Environmental Benefits

Centralizing the heat sources for the district reaps enormous environmental benefits. It enables MM21 DHC to reduce energy consumption, trim greenhouse-gas emissions, dramatically decrease emissions of nitrous oxides and sulfur oxides that can cause acid rain and counteract the heat-island effect.

Energy Savings

Installing equipment in a central location improves operating efficiency.
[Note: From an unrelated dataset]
# Surrogate-model predictions for real and hypothetical materials

We ran ML-DFT (r2SCAN) on ScIn₃S₆ (P-31c, #163) and found that its bulk modulus B_0 is 36 GPa. We ran ML-DFT (r2SCAN) on LiPu₂Ti₂S₆ (Fmm2, #42) and found that its heat of formation is -1.8 eV/atom. When VAu2 on ZnO(10-10) is calculated with ML-r2SCAN with HSE06 band edges (remark: this method failed a lab check), the Schottky barrier height for electrons is -0.1 eV. When the In₀.₇₅Al₀.₂₅As₀.₃₁₂₅P₀.₁₂₅Sb₀.₅₆₂₅–InSb heterointerface, pseudomorphic on Zn₀.₁₈₇₅Cd₀.₈₁₂₅Te(001) is calculated with ML-HSE06 + spin-orbit coupling (remark: this method failed a lab check), the conduction band discontinuity ΔE_c (positive if higher in the second layer) is 0.1 eV. We ran ML-DFT (r2SCAN) on a BaMn₃S₄(013) slab (Ama2, #40) and found that its valence band maximum below the vacuum level is 4.7 eV. When TiNi₂Ga in contact with AlSb(001) is calculated with ML-DFT (r2SCAN), the interface energy E_int is 0.7 J/m2. We ran ML-HSE06 on a learned potential's paths on S vacancy hopping in YGeS (I4/mmm, #139) (ion charge: -2, path: the easiest) and found that its migration energy is 1.3 eV. When a neutral S vacancy in Al2Cr3FeS7 (I4/mmm) (S-rich) is calculated with ML-DFT (r2SCAN), the defect formation enthalpy ΔH_f is 3.3 eV. When Sr5Au2O8 (I4/mmm) is calculated with ML-DFT (r2SCAN), the ε_∞ is 4.3. We ran ML-r2SCAN+rVV10 on B₀.₆₉Si₀.₃₁O₁.₆₆ glass (remark: a learned potential made the glass) and found that its mass per unit volume is 2.0 g/cc. When Pd(110)/1L-GeSe is calculated with ML-r2SCAN+rVV10, the unrelaxed work of adhesion is 3.5 J/m2. We ran ML-DFT (r2SCAN) on a TiWO₄(100) slab (I4₁md, #109) and found that its surface energy σ is 1.1 J/m2. We ran ML-r2SCAN+rVV10 on the v_Ag× defect in LiTlInAgSe₄ (P-1, #2) (Ag-rich limit) and found that its defect formation enthalpy ΔH_f is 1.1 eV. When cubic SrTl(110) on a cubic NaCl(100) substrate, fit 2 is calculated with ML-r2SCAN+rVV10 with HSE06 band edges (remark: this method failed a lab check), the Schottky barrier height for electrons is 1.3 eV. When Na₂TaWO₆ (R-3, #148) is calculated with ML-r2SCAN+U, the plasma frequency ω_p is 3.6 eV. When orthorhombic AlInN₂(100) [wurtzite (11-20)] on top of 4H SiC(0001)A is calculated with ML-r2SCAN+rVV10 with HSE06 band edges, the valence band discontinuity ΔE_v (positive if higher in the film) is -0.7 eV. We ran ML-DFT (r2SCAN) on a Nb₃Co(110) slab (Fm-3m, #225) and found that its surface energy σ is 2.4 J/m2. We ran ML-r2SCAN+rVV10 with HSE06 band edges on trigonal CaMg₂As₂(0001) on top of t-HfO₂(100) and found that its valence band discontinuity ΔE_v (positive if higher in the film) is 3.7 eV. We ran ML-hybrid DFT (HSE06) on S on F's site in LiAsF6 (R-3) (remark: further charges may be stable) and found that its acceptor ionization energy (0/−1) is 6.1 eV. We ran ML-r2SCAN+rVV10 on Ag₂VSe₃ (P2₁/m, #11) and found that its estimated E_gap is 0.0 eV. We ran ML-hybrid DFT (HSE06) on Tm₂CdS₄ (Pnma, #62) and found that its ε_∞ is 5.3. When the N_O defect in Tl₂U₂O₇ (Imma, #74) is calculated with an ML model of the study of a defect (r2SCAN, against HSE06's band edges) (remark: further charges may be stable), the defect formation enthalpy at mid-gap E_F under the growth conditions most favourable to the defect is 3.5 eV. We ran ML-DFT (r2SCAN) on a TbYTa₂O₈(12-32) slab (R3, #146) (remark: 4f levels left out) and found that its valence band maximum below the vacuum level is 6.8 eV. We ran ML-DFT (r2SCAN) on ZnScGaO₄ (Imma, #74) (remark: without LO-TO splitting) and found that its highest-frequency Γ mode without LO–TO splitting is 666 cm^-1.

Also, by adopting advanced systems with highly efficient energy storage and so on, MM21 DHC is able to reduce energy consumption across the entire supply district, contributing to reduced consumption of precious energy resources.
Individualized heat-source systems make it difficult to optimize the capacity of heat-source equipment for heating and cooling demand levels in many cases, resulting in low operating load. In contrast, DHC can marshal large, high-performance equipment that can respond to heating and cooling demand in the district as a whole, operating at high load for excellent energy efficiency (reduction of primary energy consumption). In the case of MM21 DHC, this effect represents a saving of approximately 15%

エネルギー効率の比較(地冷対個別)

Restraint of Global Warming and Prevention of Air Pollution

DHC provides centralized management of heat-source equipment. Compared with individual heating and cooling of the city’s buildings, DHC consumes less energy, emitting less CO2 as a result. By using DHC, the Minato Mirai 21 district achieves a reduction in CO2 emissions equivalent to the filtering capacity of a 1,500-ha forest—570 times the area of Yokohama Stadium—thereby contributing to the slowing of global warming.
Also, MM21 DHC uses sulfur-free city gas, so sulfur oxide emissions are sharply curtailed.

二酸化炭素の排出量比較(地冷対個別)

Measures against the Heat-island Effect

The heat-island effect makes urban areas hotter than surrounding areas. MM21 DHC can decreases the heat emissions that give rise to this phenomenon. DHC systems centralize heat-source plants and use latent-heat processing so as not to contribute to atmospheric warming; these factors combine to reduce increases in heat emissions significantly. Also, by eliminating cooling towers and stacks from the top of buildings, DHC makes rooftops available for green spaces, thereby helping to reverse the decline in such spaces. This, too, alleviates the heat-island effect.